We arrived on Saturday afternoon, AFTER the one of the biggest j’ouvert events which I was told was amazing. That evening, we attended Flag Fest, with performances by Kes The Band, Triple Kay and others. Tickets started at $30usd and capped off at $50usd, which is extremely affordable.
Kes put on an amazing performance as usual, and even gave us his own spin on some other popular songs.
St.Maarten Carnival is for the carnival purist. The revelers that ONLY want to be amongst others in costume, showing off beautiful designs and reveling. Most of the bands were relatively small, I don’t think I saw more than 200 masqueraders per band, which is extremely intimate in comparison to some larger carnivals. It makes for a very unique experience.
There are two days of mas in St.Maarten. Day One, revelers are very serious about showing off their costumes because they are being judged for the theme and presentation of the costume. On Day one, you will see most of the bands stay in their sections and dance through the city streets.
Day two in St. Maarten is a FREE DAY! Any masquerader from any band can pump with each band AND if you could not afford a costume this year, you could wear a costume from the previous year.
On day two, registered masqueraders wear their full costume or parts of their costume again and this is when they let loose and have more fun. Unfortunately, we had significant production challenges so I did not receive my costume until Day Two. I made the most of Day One by “having Monday wear” and just enjoyed the road.
Getting Ready Details
- MUA: Tenille Clarke
- Carnivalista Stockings & Thigh Pouch: 10% off Discount Code: GLOBAL
The road experience was unique, while soca songs from St. Maarten and Trinidad were played, St. Lucian and Dominican soca dominated. Also, staff on the road were extremely helpful. I only went to the bar once since runners were there to ensure our cups were never empty. Appetizers were also readily available, we had mac and cheese puffs, sandwiches, chicken wings, fish bites and more to snack on throughout the day.
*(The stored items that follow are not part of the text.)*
With HSE06, we obtain for Mg2GeSiN4 (Pmn2_1, No. 31) an ε_s of 8.3. With r²SCAN, we obtain for BaGeTeO6 (P312) an ε_s of 9.7. With r²SCAN, we obtain for Ba5Sc6O14 (Cmc21) an ε_s of 13.0. With HSE06, we obtain for wolframite-type scandium tantalate an ε_s of 21.2.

PBEsol run on LuScAl2O6 (space group Imm2, orthorhombic) (remark: without LO-TO splitting) finished: highest zone-center phonon frequency = 758 cm⁻¹
LDA run on tetragonal BaTiO3, +3% biaxial strain in the (100) plane (remark: without LO-TO splitting) finished: highest zone-center phonon frequency = 544 cm⁻¹ [experiment: unstrained BaTiO3 (P4mm): highest zone-centre phonon = 515 cm⁻¹ (single crystal, Raman)]
GFN1-xTB (tight binding) run on Sn4PbGe3 (space group P3m1) (remark: without LO-TO splitting) finished: highest zone-center phonon frequency = 233 cm⁻¹
SevenNet-0 (machine-learned potential) run on Ca2TiPbO6 (space group P4/mmm) (remark: without LO-TO splitting) finished: highest zone-center phonon frequency = 795 cm⁻¹
PBEsol run on MoAl (space group Cmmm, orthorhombic), +3% uniaxial strain along [100] (remark: without LO-TO splitting) finished: highest zone-center phonon frequency = 358 cm⁻¹
PET-OMat-S (machine-learned potential) run on TiSi (space group Cmmm, orthorhombic), +1% uniaxial strain along [001] (remark: without LO-TO splitting) finished: highest zone-center phonon frequency = 361 cm⁻¹
PBEsol run on YSi2TaO8 (space group I-4m2, tetragonal) (remark: without LO-TO splitting) finished: highest zone-center phonon frequency = 1050 cm⁻¹
rigid-ion Morse (force field) run on ordered Ba0.5Ca0.5ZrO3 (space group Cmcm, orthorhombic) (remark: without LO-TO splitting) finished: highest zone-center phonon frequency = 919 cm⁻¹
PBEsol run on HfSiO4 (space group P-6m2, hexagonal), -1% biaxial strain in the (10-10) plane (remark: without LO-TO splitting) finished: highest zone-center phonon frequency = 1185 cm⁻¹ [experiment: unstrained HfSiO4 (I41/amd): highest zone-centre phonon = 1018 cm⁻¹ (Raman spectroscopy)]
MACE-MPA-0 (machine-learned potential) run on HgBi3 (space group Pm-3m, cubic) (remark: without LO-TO splitting) finished: highest zone-center phonon frequency = 48 cm⁻¹
PBE run on CuAu-I ordered InGaAs2 (space group P-4m2) (remark: without LO-TO splitting) finished: highest zone-center phonon frequency = 229 cm⁻¹
PBEsol run on Mg3SeTe2 (space group Imm2, orthorhombic), +2.25% biaxial strain in the (010) plane, other dimensions held (remark: without LO-TO splitting) finished: highest zone-center phonon frequency = 267 cm⁻¹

1. hexagonal Cu<sub>2</sub>NbN<sub>2</sub>Br in P-6m2: SevenNet-l3i5 (machine-learned potential) minimum optical phonon frequency ω<sub>min</sub> at the Γ point (imaginary modes negative) -74.77 cm^-1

Notable DJs on the road were DJ. Siwoo from St. Maarten and DJ. Duchess from Trinidad. Patrick the Hypeman was also on the mic keeping masqueraders pumped.
Unlike other carnivals I have attended where an extraction team is necessary, this isn’t needed in St. Maarten. Spectators truly come to witness and enjoy from the sidelines and do not even attempt to storm the band. I love how they respected the masqueraders. There were also several children’s bands on the road, so if you ever wanted to bring your children with you on a carnival trip, St.Maarten’s carnival is family oriented.
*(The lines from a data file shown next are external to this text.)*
Calculated properties

| compound | symmetry | system | theory | surface energy [J/m2] |
|---|---|---|---|---|
| CdGe<sub>2</sub>P<sub>4</sub>Zn | I-4 | (102)-oriented surface | DFT-r2SCAN | 0.82 |
| RhCuB | Fdd2 | (111) surface | DFT-r2SCAN | 1.83 |
| C<sub>3</sub>W<sub>2</sub>Y<sub>2</sub> | C2/m | (001)-oriented surface | DFT-r2SCAN | 2.03 |
| C<sub>2</sub>Ta<sub>2</sub>Zr | Immm | (105)-oriented surface | DFT-r2SCAN | 2.51 |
aeschynite-type YCrWO6 by r2SCAN+U → electrons per atom (filled shells, Y 4d) 1.1, band centre from the valence band top (filled shells, Y 4d) -3.78 eV, electrons per atom (filled shells, Cr 3d) 4.0, band centre from the valence band top (filled shells, Cr 3d) -2.11 eV, electrons per atom (filled shells, W 5d) 3.0, band centre from the valence band top (filled shells, W 5d) -5.17 eV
Crystal; Symmetry; System; Theory; Mean outward shift of the defect site's first shell of neighbours [Å]; Largest shift of a host atom [Å]
Ti3TaRu3Co; P4mm; neutral ruthenium-site vacancy (VRu) (next to 1 Co, 5 Ru, 4 Ta and 4 Ti), supercell of 32 atoms; r²SCAN; -0.034; 0.071
Cd5Zn2S6Se; R3m; neutral zinc-site vacancy (VZn) (next to 1 S and 3 Se), supercell of 42 atoms; r²SCAN; -0.050; 0.182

Simulation summary

dicobalt boride [P6₃/mmc], constrained to the Pt₂B lattice; r2SCAN meta-GGA; magnetic moment: 0.94 μB per atom; vs expt.: unstrained Co2B (Al2Cu type, I4/mcm): saturation moment per atom = 0.507 μB (bulk magnetic measurements)
RuPt₄NiSi₄ [Amm2], ε = +1% along [100], all other strain components zero; PET-OMat-S (machine-learned potential); energy relative to the unstrained cell: 1.448 meV/atom; uniaxial stress, positive in tension: 3.137 GPa
YRu [Pm3̄m], -1.5% [111] uniaxial strain; MN12-SX; density of states within about 0.2 eV of the Fermi level: 0.453 states/eV per atom; mean Fermi velocity: 9.928 10⁵ m/s
Sr3Al3Si2SbO14 [P321], -1.5% biaxial strain in the (0001) plane; r2SCAN meta-GGA; volume: 12.5 Å³ per atom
Simulation summary

NaYMn2O6 (R32) by DFT-HSE06 → theoretical energy band gap 2.57 eV
Ca4LaO(BO3)3 (lanthanum calcium oxyborate) (Cm) by DFT-HSE06 → theoretical energy band gap 6.06 eV
LiGaS2 (lithium thiogallate) (I-42d) by DFT-HSE06 → theoretical energy band gap 4.26 eV [measured: LiGaS2 (Pna21): band gap = 4.15 eV]
La2FeMoO8 (I-4) by r²SCAN+U → theoretical energy band gap 0.52 eV
BaFe2O2Se2 (C2/m) by DFT-HSE06 → theoretical energy band gap 2.63 eV
PbCdOCl2 (P21/c) by DFT-HSE06 → theoretical energy band gap 4.36 eV
Sr2LuSbO6 (R-3) by DD-r²SCANH with spin-orbit coupling → theoretical energy band gap 6.90 eV
Mn3Fe5 (P4/mmm) by DFT-r2SCAN → theoretical energy band gap 0.00 eV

At the r2SCAN+D3(BJ) level, Sn2TeO6 (#162) shows an effective mass of electrons of 1.46 m₀.

According to AK13, ordered Sc0.25In0.5Al0.25N (#123) has an effective mass of electrons of 0.17 m₀.

At the DFT-PBEsol level, CaBi2SnO6 (R3) shows an effective mass of electrons of 1.15 m₀.

At the DFT-PBEsol level, strontium hafnium oxide (SrHfO3) (#63) shows an effective mass of electrons of 0.57 m₀.

At the DFT-r2SCAN level, BeCu2SiTeSe3 (#1) shows an effective mass of electrons of 0.29 m₀.

According to GLLB-SC, calcium ferrite-type CaAl2O4 (#62) (at 16 GPa) has an effective mass of electrons of 0.87 m₀.

At the HSE06+D3(BJ) level, C8O4Se2 (#29) (on the lattice of C8O4S2) shows an effective mass of electrons of 2.38 m₀.

According to LAK, Cs3TaO4 (#44) has an effective mass of electrons of 0.52 m₀.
PBEsol run on diffusion of the Ru self-interstitial along the Σ5 (310)[001] symmetric tilt grain boundary in CsCl-type RuAl (remark: not checked against measurements) finished: energy of the defect at the boundary minus that of the same defect in bulk RuAl = -3.80 eV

compound, symmetry, method, result
lead-tin yellow type I (Pb2SnO4), #135, DFT (r2SCAN), elastic constant C11 64.5 GPa; elastic constant C12 62.0 GPa; elastic constant C13 32.9 GPa; elastic constant C33 147 GPa; elastic constant C44 19.3 GPa; elastic constant C66 36.6 GPa
MnPtZn4, #65, DFT (r2SCAN), ΔH_f -0.3 eV per atom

As I mentioned above, we got a lot of beach time in while on the island. We were able to do an island tour; we had fresh seafood, visited beautiful beaches and checked out recreational spots like the Parotte Bird Ville Sanctuary.
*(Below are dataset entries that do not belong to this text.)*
DFT results

Formula & Symmetry & Case & Method & Remark & Result & measured \\
\hline
Mg2SiO4 & Cmc21 & +1.2% biaxial strain in the (001) plane & GGA-PBEsol & without LO-TO splitting & highest-frequency Γ mode without LO–TO splitting 874 cm-1 & unstrained Mg2SiO4 (Fd-3m): highest zone-centre phonon = 834 cm⁻¹ (Raman) \\
Zn$_2$Si$_2$PSb$_3$ & C2, No. 5 & - & GGA-PBEsol & - & lowest ω$_{opt}$(Γ) (< 0 if imaginary) 59.49 cm-1 & - \\
ZrAg2In & P2/m & - & DFT-LDA & doubtful: it includes the strain energy of another functional's geometry & ΔH$_f$ -0.13 eV per atom & - \\
ScPd4AlGa2 & P4/mmm & - & MACE-MPA-0 (machine-learned potential) & doubtful: it relaxed to a cell whose proportions differ from the given one's by over 8% & lowest ω$_{opt}$(Γ) (< 0 if imaginary) 74.73 cm-1 & - \\
c-Zr3N4 & I-43d & - & HSE06 hybrid DFT & - & lowest ω$_{opt}$(Γ) (< 0 if imaginary) 131.8 cm-1 & - \\
SrPbHf2O6 & Imm2 & -2% uniaxial strain along [001] & r2SCAN meta-GGA & - & E$_{strained}$ − E$_{unstrained}$ 4.060 meV per atom; uniaxial stress σ (positive in tension) -4.720 GPa & - \\
CaIn$_3$ & Pm$\bar{3}$m, No. 221 & - & DFT-LDA & without LO-TO splitting & highest-frequency Γ mode without LO–TO splitting 189 cm-1 & - \\
CaAg$_2$Se$_2$ & P$\bar{3}$m1, No. 164 & - & GGA-PBEsol & - & hole conductivity effective mass (directional harmonic mean) 0.195 m_e; G$_{Hill}$ 24.19 GPa; Young's modulus E in the Hill approximation 64.08 GPa; elastic stiffness c11 96.44 GPa; elastic stiffness c12 48.13 GPa & - \\
AuAlTe$_2$ & R$\bar{3}$m, No. 166 & - & SCAN & - & calculated minimum vertical band gap 1.100 eV & - \\
BaCaNi & P2$_1$/m, No. 11 & +2% uniaxial strain along [100] & SevenNet-0 (machine-learned potential) & doubtful: it relaxed to a cell whose proportions differ from the given one's by over 8% & E$_{strained}$ − E$_{unstrained}$ 0.679 meV per atom; uniaxial stress σ (positive in tension) 0.314 GPa & - \\
Cd$_5$Hg$_3$S$_8$ & P3m1, No. 156 & -2% biaxial strain in the (0001) plane & vdW-DF3-opt2 & doubtful: the gap is so narrow that the bands may be crossed or inverted & calculated bandgap 0.14 eV & - \\
ScAgSnS$_3$ & Cmc2$_1$, No. 36 & - & r2SCAN meta-GGA & - & hole conductivity effective mass (directional harmonic mean) 0.622 m_e; maximum phonon frequency at Γ (simulation cell) 348.0 cm-1 & - \\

With PBEsol, we obtain for Cu solute at the Σ13 (431)/[1̄11] symmetrical tilt grain boundary of bcc Mo (areal solute density 1/1.01 nm⁻²) (remark: only its sign in r2SCAN was checked against measurements) a Rice-Wang change in the work of separation per solute atom (negative if embrittling) (solute at its most stable site on either fracture surface) of -0.58 eV.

Compound	Space group	Theory	Remark	Formation energy [eV per atom]
dehydroxylated pyrophyllite (Al2Si4O11)	P-1, #2	r2SCAN+D3(BJ)	-	-3.1
PbGaBO4	Pnma	mBEEF	doubtful: it includes the strain energy of another functional's geometry	-2.1
Ga1 Ni1 O6 Si2	R3, #146	r2SCAN+rVV10	doubtful: it includes the strain energy of another functional's geometry	-2.2
Al1 Hg1 Sr2 Zn2	P-6m2, #187	SG4	-	-0.3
{"compound": "Rh5Cu(110) slab", "space_group": "P4/mmm, no. 123", "system": "5.7 Å film", "method": "r2SCAN", "avg. NN distance rNN [Å]": 2.592, "film thickness t from the outermost nuclear positions [Å]": 3.707, "smallest interatomic separation [Å]": 2.552}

DFT results

| Crystal | Space group | System | Functional | Theoretical band-gap energy [eV] | experiment |
|---|---|---|---|---|---|
| Mo4Ta3 | No. 107 | - | r2SCAN-L | 0.00 | - |
| Ag2Au5Mg | No. 139 | - | vdW-DF3-opt2 | 0.00 | - |
| SnAgMn2Se4 | No. 121 | - | DFT-LDA | 0.00 | - |
| wolframite TaInO4 | - | -2% biaxial strain in the (010) plane | r2SCAN meta-GGA | 4.33 | - |
| Cs2SiS3 | No. 12 | +3% uniaxial strain along [100], other dimensions held | HSE06 hybrid DFT | 4.04 | - |
| BiAuTe | No. 15 | - | HSE12 | 0.66 | - |
| MgPb3S4 | No. 123 | +3% biaxial strain in the (001) plane | SCAN | 0.67 | - |
| Ga4In2SeS5 | No. 8 | - | evGW@r2SCAN | 2.51 | - |
| InAlSe2 | I-42d | at 1 GPa | PBEsol0 | 2.36 | - |
| Cu11Co | No. 12 | +4.5% biaxial strain in the (010) plane | HSE06 hybrid DFT | 0.00 | - |
| AuV8 | No. 139 | - | PBEsol+DMFT | 0.00 | - |
| ordered Ba0.25Ca0.75Se | No. 65 | on the lattice of BaCa3S4 | LDA (VWN) | 1.49 | - |
| 2H-AlAgO2 | - | - | GLLB-SC | 2.67 | AlAgO2 (β, cristobalite type): band gap 2.95 eV |
| SnV2O6 | No. 162 | no spin | LAK | 0.00 | - |
| Ga3Rh2Ru | No. 123 | - | DFT (PBEsol) | 0.00 | - |
| Zr2VReGe2 | P-4m2 | - | PBEsol+DMFT | 0.00 | - |
| C3H6N8 | P-1 | at 3 GPa | rVV10 | 3.71 | - |
| ScOF | No. 59 | - | GW (G0W0 from HSE06) | 7.90 | - |
| CBr3F | No. 62 | at 3 GPa | HSE06+D3(BJ) | 4.66 | - |
| Bi2Ca4O | No. 139 | +1.5% biaxial strain in the (100) plane | AM05 | 0.79 | - |
| MoW2NbSe8 | No. 156 | - | LDA+SOC | 0.00 | - |
| Bi3Se4 | No. 166 | -2% biaxial strain in the (0001) plane | rev-vdW-DF2 | 0.00 | - |
| Bi2TeO6 | No. 64 | -2% biaxial strain in the (100) plane | r2SCAN meta-GGA | 2.08 | - |
| GaNiPtCu | No. 129 | - | HSE06 hybrid DFT | 0.00 | - |
| Ga2Ru2Ca3Sr | No. 8 | - | HSE03 | 0.00 | - |
| SrBa2Sb2 | No. 164 | - | DFT (PBEsol) | 0.18 | - |
| GaPbInF6 | No. 149 | on the lattice of InCdGaF6 | SOGGA11-X | 5.31 | - |
| TiSrO3 | No. 99 | - | GW (G0W0 from PBEsol) | 3.46 | TiSrO3 (perovskite): band gap 3.2 eV (n-type anode, band-gap light photon energy) |
| LaHO2 | No. 11 | - | r2SCAN meta-GGA | 4.39 | - |
| ZrRb2Br6 | No. 225 | - | HSE06+SOC | 3.72 | - |
| CuCaCl6 | No. 148 | - | GAM | 0.00 | - |
| SnRhTe | No. 14 | at 1 GPa | M05-2X | 2.72 | - |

{"compound": "aqueous [MoF(H2O)5]²⁺", "system": "octahedral, quartet", "method": "ωB97M-V/SMD//B3LYP-D4 with no outer waters", "WBI(Mo–F)": 0.59, "lowest Mo–O(H2O) WBI": 0.31, "maximum molybdenum–water bond order (Wiberg)": 0.35}
{"compound": "[MoO₃F(H₂O)]⁻ anion in water", "system": "distorted trigonal bipyramidal, singlet", "method": "ωB97M-V/SMD//B3LYP-D4 with no outer waters", "WBI(Mo–F)": 0.53, "min. Wiberg BO for Mo–O(oxo)": 1.50, "highest WBI among the Mo–oxo bonds": 1.54, "WBI(Mo–OH₂)": 0.11}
DFT results

Boltzmann equation in the hybrid HSE06 gives Ca4OF6 (P42/nmc) (temperature: 300) an average κ_L at 300 K (HSE06, BTE) of 4.56 W/m·K, a κ_L along the lowest-κ direction at 300 K (HSE06, BTE) of 4.40 W/m·K, a max-to-min anisotropy ratio of the phonon thermal conductivity at 300 K from HSE06 BTE calculations of 1.06, a mean relative phonon linewidth at 300 K (BTE, HSE06) of 2.75 % and an off-diagonal share of the lattice thermal conductivity at 300 K in an HSE06 BTE calculation of 16.52 %.
Boltzmann equation in the hybrid HSE06 gives K2SiN2 (Ibam) (temperature: 300) an average κ_L at 300 K (HSE06, BTE) of 7.17 W/m·K, a κ_L along the lowest-κ direction at 300 K (HSE06, BTE) of 1.15 W/m·K, a max-to-min anisotropy ratio of the phonon thermal conductivity at 300 K from HSE06 BTE calculations of 16.74, a mean relative phonon linewidth at 300 K (BTE, HSE06) of 3.51 % and an off-diagonal share of the lattice thermal conductivity at 300 K in an HSE06 BTE calculation of 4.47 %.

In addition to the Parotte Ville Bird Sanctuary and checking out the french side of the island, we visited Karakter Beach Bar, which during the daytime offers a unique beach experience with comfortable lounge chairs and dining. This beach bar definitely gave me South Beach meets the islands vibes; or if you’re familiar with Nikki Beach in Barbados, a similar environment. There was Caribbean dance and pop music playing in the background. [No soca though]. We spent all day drinking prosecco, laughing and eating.
What I will miss the most about St. Maarten is the lobster dishes and the interesting cocktail concoctions they have. While there, we were introduced to “weed punch”, “cock juice” and a drink called “take people man”, which I still have no clue what’s in them but I know they will put you on your back.